WHAT YOU SHOULD DO - Below are some entries. Repeat exactly the lines from the one with "r2SCAN+rVV10 run on" through the one with "surface, 6.4 Å", and only those.

*** PROVIDED RECORDS ***

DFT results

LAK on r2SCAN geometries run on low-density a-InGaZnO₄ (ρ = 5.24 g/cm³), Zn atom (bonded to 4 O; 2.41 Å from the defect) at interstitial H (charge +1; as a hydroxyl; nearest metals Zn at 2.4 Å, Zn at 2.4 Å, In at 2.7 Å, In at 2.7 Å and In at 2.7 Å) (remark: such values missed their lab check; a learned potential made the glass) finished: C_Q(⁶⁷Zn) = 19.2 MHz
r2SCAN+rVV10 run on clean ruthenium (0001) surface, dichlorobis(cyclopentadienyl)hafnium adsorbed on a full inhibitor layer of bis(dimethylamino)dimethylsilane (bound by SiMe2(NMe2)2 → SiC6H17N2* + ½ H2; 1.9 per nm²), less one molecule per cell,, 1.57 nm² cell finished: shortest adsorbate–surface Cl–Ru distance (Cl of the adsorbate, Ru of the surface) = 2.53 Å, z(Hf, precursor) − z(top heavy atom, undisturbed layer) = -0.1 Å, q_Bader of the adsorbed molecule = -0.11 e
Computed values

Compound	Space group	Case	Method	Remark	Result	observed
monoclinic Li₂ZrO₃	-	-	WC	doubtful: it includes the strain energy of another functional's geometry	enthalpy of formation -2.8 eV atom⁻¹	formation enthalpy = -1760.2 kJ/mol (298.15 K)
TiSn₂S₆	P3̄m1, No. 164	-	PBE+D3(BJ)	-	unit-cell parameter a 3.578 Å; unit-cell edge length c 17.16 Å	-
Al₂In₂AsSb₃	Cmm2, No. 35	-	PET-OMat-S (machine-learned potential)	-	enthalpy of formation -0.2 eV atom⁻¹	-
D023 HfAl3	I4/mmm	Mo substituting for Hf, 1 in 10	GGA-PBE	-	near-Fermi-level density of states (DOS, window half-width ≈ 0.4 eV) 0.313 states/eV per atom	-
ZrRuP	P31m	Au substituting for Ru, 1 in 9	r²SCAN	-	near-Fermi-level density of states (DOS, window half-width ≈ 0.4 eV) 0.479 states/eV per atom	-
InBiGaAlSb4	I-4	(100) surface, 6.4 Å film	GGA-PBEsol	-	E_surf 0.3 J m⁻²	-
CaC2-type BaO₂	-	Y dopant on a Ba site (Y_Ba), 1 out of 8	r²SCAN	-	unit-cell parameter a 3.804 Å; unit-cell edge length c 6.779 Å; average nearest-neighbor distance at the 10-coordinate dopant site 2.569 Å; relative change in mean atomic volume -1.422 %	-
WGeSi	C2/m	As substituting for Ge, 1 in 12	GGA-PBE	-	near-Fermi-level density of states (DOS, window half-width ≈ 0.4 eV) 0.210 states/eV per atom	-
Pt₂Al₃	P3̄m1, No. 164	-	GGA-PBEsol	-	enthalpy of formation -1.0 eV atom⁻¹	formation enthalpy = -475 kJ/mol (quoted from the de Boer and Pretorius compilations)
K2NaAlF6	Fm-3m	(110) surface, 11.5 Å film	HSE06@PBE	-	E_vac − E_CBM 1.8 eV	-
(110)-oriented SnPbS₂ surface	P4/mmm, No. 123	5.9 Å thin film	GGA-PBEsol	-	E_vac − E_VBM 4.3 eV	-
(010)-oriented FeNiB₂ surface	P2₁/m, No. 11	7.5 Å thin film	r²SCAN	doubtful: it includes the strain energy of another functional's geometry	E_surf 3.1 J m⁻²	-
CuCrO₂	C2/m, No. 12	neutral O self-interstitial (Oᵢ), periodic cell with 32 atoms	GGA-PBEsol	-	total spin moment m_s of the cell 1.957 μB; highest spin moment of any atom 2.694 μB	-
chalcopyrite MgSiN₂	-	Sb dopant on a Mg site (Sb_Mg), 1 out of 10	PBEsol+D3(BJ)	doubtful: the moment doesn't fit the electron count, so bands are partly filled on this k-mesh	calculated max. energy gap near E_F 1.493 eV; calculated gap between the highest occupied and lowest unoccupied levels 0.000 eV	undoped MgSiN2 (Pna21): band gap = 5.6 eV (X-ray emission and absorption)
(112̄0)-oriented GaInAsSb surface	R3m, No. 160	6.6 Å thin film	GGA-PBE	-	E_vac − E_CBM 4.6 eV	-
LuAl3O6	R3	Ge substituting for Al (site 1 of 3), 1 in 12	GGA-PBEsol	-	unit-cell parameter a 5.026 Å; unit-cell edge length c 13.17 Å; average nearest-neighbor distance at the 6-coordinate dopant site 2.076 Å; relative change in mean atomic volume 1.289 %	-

***
*** PROVIDED RECORDS ***

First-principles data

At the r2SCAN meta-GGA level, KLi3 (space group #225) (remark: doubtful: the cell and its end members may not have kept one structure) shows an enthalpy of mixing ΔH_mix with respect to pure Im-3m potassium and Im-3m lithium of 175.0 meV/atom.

***

EXERCISE OUTPUT -
r2SCAN+rVV10 run on clean ruthenium (0001) surface, dichlorobis(cyclopentadienyl)hafnium adsorbed on a full inhibitor layer of bis(dimethylamino)dimethylsilane (bound by SiMe2(NMe2)2 → SiC6H17N2* + ½ H2; 1.9 per nm²), less one molecule per cell,, 1.57 nm² cell finished: shortest adsorbate–surface Cl–Ru distance (Cl of the adsorbate, Ru of the surface) = 2.53 Å, z(Hf, precursor) − z(top heavy atom, undisturbed layer) = -0.1 Å, q_Bader of the adsorbed molecule = -0.11 e
Computed values

Compound	Space group	Case	Method	Remark	Result	observed
monoclinic Li₂ZrO₃	-	-	WC	doubtful: it includes the strain energy of another functional's geometry	enthalpy of formation -2.8 eV atom⁻¹	formation enthalpy = -1760.2 kJ/mol (298.15 K)
TiSn₂S₆	P3̄m1, No. 164	-	PBE+D3(BJ)	-	unit-cell parameter a 3.578 Å; unit-cell edge length c 17.16 Å	-
Al₂In₂AsSb₃	Cmm2, No. 35	-	PET-OMat-S (machine-learned potential)	-	enthalpy of formation -0.2 eV atom⁻¹	-
D023 HfAl3	I4/mmm	Mo substituting for Hf, 1 in 10	GGA-PBE	-	near-Fermi-level density of states (DOS, window half-width ≈ 0.4 eV) 0.313 states/eV per atom	-
ZrRuP	P31m	Au substituting for Ru, 1 in 9	r²SCAN	-	near-Fermi-level density of states (DOS, window half-width ≈ 0.4 eV) 0.479 states/eV per atom	-
InBiGaAlSb4	I-4	(100) surface, 6.4 Å film	GGA-PBEsol	-	E_surf 0.3 J m⁻²	-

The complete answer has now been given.